▶ [Directions]
Search the data below, and report every line in which "binding" occurs.

Data records below:

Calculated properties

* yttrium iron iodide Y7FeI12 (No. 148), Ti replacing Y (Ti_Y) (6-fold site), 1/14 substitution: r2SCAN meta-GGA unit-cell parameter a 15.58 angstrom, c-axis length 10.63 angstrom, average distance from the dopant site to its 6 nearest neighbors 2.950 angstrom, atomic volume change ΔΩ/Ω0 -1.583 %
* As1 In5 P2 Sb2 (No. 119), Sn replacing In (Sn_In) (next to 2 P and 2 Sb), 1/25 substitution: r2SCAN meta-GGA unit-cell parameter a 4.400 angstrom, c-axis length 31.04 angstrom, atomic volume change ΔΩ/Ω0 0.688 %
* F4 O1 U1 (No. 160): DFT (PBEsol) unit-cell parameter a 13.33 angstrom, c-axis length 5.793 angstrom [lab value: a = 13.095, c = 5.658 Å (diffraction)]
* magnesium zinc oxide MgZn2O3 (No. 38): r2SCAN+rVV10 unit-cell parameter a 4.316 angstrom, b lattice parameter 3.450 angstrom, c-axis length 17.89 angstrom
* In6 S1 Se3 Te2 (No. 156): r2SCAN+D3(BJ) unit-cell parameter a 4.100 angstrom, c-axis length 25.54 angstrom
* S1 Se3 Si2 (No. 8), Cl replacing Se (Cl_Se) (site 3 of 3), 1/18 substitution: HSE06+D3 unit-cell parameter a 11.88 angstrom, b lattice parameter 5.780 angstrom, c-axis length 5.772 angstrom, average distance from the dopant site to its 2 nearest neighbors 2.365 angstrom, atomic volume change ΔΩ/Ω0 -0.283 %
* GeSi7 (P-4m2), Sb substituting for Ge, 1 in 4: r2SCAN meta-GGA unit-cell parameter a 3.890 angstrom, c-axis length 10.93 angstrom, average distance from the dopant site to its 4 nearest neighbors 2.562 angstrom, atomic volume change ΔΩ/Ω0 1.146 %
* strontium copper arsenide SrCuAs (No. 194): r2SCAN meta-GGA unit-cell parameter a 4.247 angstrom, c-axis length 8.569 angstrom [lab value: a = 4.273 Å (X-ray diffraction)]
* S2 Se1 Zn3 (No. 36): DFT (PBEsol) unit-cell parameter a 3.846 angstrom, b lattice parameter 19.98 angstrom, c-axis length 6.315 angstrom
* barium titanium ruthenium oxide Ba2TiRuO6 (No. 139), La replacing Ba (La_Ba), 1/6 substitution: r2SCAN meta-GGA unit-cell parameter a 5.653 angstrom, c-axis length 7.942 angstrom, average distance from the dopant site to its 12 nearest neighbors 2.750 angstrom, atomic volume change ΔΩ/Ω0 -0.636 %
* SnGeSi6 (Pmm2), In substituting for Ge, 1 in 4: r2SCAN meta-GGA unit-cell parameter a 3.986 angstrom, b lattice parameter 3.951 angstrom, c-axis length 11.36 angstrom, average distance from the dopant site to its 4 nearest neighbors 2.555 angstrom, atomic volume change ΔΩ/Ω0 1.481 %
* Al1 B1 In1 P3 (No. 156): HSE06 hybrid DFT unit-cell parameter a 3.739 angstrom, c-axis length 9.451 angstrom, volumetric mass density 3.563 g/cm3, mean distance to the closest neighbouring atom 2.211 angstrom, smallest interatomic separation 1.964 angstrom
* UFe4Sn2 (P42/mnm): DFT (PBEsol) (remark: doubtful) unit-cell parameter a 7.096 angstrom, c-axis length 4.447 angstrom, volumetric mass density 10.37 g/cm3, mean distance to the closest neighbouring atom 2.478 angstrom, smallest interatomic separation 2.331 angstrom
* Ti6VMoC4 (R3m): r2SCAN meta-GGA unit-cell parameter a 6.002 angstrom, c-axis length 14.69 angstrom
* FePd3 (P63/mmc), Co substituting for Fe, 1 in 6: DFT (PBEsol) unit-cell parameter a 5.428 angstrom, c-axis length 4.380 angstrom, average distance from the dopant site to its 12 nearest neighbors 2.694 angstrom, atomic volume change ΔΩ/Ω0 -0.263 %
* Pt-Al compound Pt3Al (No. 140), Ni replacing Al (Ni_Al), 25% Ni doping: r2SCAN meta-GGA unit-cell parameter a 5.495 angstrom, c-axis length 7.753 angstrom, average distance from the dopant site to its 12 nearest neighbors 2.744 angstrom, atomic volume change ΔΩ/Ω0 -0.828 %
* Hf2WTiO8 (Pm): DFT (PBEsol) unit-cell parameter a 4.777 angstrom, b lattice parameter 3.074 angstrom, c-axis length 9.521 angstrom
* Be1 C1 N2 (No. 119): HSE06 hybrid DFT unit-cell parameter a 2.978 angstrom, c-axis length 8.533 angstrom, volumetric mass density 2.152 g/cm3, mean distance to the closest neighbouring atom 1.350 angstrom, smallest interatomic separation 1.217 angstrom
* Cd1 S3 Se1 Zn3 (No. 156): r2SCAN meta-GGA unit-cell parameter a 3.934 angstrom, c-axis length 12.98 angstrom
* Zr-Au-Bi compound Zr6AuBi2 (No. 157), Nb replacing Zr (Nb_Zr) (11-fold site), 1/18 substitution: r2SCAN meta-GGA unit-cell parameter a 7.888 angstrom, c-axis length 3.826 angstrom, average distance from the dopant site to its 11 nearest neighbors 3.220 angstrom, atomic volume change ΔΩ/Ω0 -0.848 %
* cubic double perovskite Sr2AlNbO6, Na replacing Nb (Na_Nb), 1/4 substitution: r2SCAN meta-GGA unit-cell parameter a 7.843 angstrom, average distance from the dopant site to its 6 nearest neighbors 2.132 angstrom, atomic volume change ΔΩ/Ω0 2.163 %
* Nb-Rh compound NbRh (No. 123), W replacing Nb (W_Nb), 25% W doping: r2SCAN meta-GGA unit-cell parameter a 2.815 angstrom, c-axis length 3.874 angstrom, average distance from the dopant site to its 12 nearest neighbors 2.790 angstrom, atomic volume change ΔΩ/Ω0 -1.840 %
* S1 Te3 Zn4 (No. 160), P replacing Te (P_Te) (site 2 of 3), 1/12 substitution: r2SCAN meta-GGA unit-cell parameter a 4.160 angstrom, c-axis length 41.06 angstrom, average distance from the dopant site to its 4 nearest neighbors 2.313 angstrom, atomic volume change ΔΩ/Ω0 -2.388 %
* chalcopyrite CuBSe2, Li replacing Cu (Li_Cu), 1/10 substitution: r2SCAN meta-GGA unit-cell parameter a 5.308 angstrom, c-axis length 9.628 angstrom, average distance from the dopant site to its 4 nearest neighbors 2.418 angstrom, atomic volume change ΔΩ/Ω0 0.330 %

End of Data records.
Data records below:

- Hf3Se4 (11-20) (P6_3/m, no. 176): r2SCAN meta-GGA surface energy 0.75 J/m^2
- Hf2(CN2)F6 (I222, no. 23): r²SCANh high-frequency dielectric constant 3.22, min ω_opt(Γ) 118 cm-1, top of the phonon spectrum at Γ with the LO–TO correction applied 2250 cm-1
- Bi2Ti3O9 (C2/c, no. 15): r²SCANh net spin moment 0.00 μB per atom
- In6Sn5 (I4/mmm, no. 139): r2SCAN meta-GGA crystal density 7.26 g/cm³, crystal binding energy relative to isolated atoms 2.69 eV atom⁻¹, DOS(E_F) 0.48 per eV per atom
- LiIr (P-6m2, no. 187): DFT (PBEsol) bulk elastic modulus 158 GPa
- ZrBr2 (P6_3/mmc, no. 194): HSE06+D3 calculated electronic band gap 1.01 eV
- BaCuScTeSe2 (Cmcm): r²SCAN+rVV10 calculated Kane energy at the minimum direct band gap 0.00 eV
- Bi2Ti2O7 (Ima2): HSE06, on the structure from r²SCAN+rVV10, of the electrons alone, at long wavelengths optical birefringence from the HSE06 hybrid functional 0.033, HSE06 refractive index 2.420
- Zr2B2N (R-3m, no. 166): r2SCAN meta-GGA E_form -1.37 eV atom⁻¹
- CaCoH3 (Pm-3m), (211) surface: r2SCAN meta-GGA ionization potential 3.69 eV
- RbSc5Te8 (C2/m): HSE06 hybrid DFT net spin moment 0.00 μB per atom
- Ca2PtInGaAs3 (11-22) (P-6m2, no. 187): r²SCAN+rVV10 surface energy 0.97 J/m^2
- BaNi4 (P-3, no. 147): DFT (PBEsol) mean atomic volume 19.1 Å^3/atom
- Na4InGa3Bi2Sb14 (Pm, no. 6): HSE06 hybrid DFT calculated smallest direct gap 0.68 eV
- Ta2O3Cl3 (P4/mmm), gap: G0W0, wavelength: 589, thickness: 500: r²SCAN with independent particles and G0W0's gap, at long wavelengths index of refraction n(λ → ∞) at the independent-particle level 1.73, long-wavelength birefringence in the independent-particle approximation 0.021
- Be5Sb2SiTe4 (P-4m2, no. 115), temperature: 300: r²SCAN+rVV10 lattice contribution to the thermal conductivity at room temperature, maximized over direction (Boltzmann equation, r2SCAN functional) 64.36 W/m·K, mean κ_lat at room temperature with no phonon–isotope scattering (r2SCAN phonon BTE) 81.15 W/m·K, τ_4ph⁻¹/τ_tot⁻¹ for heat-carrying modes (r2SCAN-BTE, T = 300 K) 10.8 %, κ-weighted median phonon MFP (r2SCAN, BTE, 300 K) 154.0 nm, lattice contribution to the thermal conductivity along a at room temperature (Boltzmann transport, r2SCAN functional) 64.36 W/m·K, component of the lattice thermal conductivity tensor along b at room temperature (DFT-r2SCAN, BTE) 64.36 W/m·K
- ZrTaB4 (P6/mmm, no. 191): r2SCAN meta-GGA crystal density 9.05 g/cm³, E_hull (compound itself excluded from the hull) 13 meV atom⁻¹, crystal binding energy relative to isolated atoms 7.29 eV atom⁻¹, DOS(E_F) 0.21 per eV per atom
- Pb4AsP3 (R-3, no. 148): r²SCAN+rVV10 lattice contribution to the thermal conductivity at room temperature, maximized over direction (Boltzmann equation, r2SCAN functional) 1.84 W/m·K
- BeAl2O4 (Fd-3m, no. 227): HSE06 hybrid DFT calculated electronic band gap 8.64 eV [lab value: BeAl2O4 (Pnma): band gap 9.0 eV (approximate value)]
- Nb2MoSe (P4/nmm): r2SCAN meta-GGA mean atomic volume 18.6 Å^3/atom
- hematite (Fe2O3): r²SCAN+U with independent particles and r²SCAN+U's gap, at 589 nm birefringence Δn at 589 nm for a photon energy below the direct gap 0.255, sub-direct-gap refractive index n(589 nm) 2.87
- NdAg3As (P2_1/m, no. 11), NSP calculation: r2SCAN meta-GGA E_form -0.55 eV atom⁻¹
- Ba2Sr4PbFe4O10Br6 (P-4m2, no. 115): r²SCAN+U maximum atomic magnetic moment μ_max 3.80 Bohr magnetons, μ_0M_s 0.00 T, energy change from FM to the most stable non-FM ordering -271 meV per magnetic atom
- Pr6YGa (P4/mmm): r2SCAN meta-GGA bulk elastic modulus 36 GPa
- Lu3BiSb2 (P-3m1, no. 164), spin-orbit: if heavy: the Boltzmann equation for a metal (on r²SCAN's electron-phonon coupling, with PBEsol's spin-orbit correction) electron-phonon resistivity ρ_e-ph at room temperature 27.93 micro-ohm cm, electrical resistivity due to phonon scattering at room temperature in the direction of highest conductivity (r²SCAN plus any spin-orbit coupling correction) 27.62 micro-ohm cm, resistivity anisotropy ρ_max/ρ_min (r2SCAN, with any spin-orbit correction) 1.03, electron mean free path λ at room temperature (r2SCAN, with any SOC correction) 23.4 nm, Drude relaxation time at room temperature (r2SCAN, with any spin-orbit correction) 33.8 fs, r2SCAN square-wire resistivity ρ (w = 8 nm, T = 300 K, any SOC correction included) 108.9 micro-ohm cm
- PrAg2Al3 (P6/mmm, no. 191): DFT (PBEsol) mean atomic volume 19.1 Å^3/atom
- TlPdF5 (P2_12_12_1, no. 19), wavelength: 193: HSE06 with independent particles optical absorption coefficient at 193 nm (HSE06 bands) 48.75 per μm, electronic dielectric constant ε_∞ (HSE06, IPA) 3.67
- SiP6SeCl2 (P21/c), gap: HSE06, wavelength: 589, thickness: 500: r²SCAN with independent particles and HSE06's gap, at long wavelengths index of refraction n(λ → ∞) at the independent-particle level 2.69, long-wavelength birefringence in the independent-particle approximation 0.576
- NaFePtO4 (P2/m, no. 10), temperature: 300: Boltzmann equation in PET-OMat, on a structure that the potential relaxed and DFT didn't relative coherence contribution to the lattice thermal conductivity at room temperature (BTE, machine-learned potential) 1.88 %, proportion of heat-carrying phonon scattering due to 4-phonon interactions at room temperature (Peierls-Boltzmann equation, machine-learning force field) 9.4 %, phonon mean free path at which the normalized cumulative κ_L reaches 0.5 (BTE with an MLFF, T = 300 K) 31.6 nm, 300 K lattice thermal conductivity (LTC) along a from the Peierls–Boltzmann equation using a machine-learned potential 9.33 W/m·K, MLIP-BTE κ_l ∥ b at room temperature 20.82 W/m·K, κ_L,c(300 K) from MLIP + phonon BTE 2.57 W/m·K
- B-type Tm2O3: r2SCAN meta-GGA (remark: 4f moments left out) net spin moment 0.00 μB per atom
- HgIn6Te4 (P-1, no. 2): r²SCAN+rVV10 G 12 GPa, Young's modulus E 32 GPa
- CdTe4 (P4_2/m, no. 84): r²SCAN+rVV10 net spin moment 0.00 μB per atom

End of Data records.

▶ [Written response]
- In6Sn5 (I4/mmm, no. 139): r2SCAN meta-GGA crystal density 7.26 g/cm³, crystal binding energy relative to isolated atoms 2.69 eV atom⁻¹, DOS(E_F) 0.48 per eV per atom
- ZrTaB4 (P6/mmm, no. 191): r2SCAN meta-GGA crystal density 9.05 g/cm³, E_hull (compound itself excluded from the hull) 13 meV atom⁻¹, crystal binding energy relative to isolated atoms 7.29 eV atom⁻¹, DOS(E_F) 0.21 per eV per atom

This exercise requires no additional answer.